ABOUT THIS EXERCISE = Restate word for word the entries below, starting with the line with "According to r2SCAN-D4//ωB97X-D3(BJ), the" and continuing through the line with "Q: What does GLLB-SC". Include both of those lines and no others.

SUPPLIED ENTRIES =
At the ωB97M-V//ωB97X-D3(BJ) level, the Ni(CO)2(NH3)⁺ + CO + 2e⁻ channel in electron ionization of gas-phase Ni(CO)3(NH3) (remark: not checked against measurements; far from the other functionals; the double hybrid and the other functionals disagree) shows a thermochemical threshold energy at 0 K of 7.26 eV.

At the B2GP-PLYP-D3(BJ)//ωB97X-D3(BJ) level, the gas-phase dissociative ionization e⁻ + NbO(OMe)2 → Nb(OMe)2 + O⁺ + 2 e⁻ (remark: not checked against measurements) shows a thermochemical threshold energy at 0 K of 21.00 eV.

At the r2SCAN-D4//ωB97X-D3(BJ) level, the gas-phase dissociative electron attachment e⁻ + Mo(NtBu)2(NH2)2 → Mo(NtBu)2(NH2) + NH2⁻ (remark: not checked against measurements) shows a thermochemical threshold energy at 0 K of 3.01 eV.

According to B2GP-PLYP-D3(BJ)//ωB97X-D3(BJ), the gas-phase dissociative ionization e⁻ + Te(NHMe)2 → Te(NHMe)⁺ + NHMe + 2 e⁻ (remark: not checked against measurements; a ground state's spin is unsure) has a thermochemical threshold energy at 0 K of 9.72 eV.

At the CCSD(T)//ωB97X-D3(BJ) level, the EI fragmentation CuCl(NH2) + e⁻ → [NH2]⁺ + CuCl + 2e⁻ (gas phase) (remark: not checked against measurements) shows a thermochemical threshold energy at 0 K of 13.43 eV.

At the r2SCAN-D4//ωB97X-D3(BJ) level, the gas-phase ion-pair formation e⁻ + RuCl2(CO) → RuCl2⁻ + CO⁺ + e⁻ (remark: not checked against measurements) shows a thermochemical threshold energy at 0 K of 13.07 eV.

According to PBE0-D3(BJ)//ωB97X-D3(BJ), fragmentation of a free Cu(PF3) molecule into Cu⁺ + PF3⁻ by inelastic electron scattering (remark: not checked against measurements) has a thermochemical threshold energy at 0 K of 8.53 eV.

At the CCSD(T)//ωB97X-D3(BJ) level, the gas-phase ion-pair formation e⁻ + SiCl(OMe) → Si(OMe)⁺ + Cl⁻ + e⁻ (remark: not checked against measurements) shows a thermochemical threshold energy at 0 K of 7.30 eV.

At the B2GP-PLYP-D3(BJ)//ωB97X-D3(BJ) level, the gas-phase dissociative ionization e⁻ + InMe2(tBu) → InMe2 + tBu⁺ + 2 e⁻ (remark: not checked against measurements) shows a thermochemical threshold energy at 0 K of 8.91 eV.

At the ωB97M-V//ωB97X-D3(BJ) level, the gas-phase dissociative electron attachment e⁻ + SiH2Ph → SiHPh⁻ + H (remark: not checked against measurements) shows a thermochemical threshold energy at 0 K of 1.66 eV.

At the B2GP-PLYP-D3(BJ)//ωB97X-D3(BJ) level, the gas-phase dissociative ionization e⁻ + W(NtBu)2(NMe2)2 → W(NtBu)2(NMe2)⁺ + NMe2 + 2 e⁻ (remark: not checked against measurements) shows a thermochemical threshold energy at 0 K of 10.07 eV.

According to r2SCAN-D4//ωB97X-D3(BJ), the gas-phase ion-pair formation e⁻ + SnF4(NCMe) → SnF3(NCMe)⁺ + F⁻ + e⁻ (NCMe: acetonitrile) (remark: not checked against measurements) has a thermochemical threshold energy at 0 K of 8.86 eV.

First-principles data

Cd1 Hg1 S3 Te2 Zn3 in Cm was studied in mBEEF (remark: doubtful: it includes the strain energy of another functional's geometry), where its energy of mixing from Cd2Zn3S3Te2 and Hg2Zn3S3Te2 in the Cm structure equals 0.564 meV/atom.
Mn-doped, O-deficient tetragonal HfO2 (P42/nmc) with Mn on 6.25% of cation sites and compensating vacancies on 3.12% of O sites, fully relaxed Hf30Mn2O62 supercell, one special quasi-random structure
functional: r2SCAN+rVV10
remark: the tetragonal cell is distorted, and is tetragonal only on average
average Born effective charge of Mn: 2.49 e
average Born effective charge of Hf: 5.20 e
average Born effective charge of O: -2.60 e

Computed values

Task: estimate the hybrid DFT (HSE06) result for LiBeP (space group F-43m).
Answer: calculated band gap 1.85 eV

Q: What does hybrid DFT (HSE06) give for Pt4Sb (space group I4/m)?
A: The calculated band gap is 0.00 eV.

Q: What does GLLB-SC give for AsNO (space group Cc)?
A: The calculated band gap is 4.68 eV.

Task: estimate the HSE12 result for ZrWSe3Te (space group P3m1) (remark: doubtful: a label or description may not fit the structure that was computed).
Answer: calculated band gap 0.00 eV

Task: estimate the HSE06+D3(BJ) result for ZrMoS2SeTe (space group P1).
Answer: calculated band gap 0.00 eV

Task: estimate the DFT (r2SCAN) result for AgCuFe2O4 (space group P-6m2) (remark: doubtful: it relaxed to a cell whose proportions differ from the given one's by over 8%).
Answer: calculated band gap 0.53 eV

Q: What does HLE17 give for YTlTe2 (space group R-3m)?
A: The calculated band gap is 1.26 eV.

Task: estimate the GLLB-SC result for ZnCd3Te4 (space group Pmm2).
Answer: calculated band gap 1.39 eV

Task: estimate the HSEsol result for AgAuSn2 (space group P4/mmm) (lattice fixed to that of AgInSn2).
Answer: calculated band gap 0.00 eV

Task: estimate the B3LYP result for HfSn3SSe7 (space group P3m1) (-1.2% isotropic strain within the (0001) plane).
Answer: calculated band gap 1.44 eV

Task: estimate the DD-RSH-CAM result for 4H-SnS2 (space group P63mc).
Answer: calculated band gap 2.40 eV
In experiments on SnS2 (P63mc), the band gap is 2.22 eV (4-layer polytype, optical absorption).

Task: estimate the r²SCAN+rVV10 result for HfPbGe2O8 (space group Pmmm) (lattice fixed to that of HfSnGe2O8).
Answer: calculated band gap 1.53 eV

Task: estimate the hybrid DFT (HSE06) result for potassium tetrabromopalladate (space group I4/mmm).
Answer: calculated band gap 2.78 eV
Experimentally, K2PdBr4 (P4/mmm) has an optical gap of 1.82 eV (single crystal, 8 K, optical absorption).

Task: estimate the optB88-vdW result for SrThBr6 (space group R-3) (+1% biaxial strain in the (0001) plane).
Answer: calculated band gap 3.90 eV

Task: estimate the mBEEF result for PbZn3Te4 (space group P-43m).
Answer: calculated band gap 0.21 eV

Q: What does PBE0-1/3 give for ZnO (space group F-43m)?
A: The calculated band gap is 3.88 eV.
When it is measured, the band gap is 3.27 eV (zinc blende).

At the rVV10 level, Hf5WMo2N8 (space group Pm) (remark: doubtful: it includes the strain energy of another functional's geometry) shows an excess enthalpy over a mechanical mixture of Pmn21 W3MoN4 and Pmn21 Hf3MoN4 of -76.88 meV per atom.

ANSWER TO THIS PROBLEM =
According to r2SCAN-D4//ωB97X-D3(BJ), the gas-phase ion-pair formation e⁻ + SnF4(NCMe) → SnF3(NCMe)⁺ + F⁻ + e⁻ (NCMe: acetonitrile) (remark: not checked against measurements) has a thermochemical threshold energy at 0 K of 8.86 eV.

First-principles data

Cd1 Hg1 S3 Te2 Zn3 in Cm was studied in mBEEF (remark: doubtful: it includes the strain energy of another functional's geometry), where its energy of mixing from Cd2Zn3S3Te2 and Hg2Zn3S3Te2 in the Cm structure equals 0.564 meV/atom.
Mn-doped, O-deficient tetragonal HfO2 (P42/nmc) with Mn on 6.25% of cation sites and compensating vacancies on 3.12% of O sites, fully relaxed Hf30Mn2O62 supercell, one special quasi-random structure
functional: r2SCAN+rVV10
remark: the tetragonal cell is distorted, and is tetragonal only on average
average Born effective charge of Mn: 2.49 e
average Born effective charge of Hf: 5.20 e
average Born effective charge of O: -2.60 e

Computed values

Task: estimate the hybrid DFT (HSE06) result for LiBeP (space group F-43m).
Answer: calculated band gap 1.85 eV

Q: What does hybrid DFT (HSE06) give for Pt4Sb (space group I4/m)?
A: The calculated band gap is 0.00 eV.

Q: What does GLLB-SC give for AsNO (space group Cc)?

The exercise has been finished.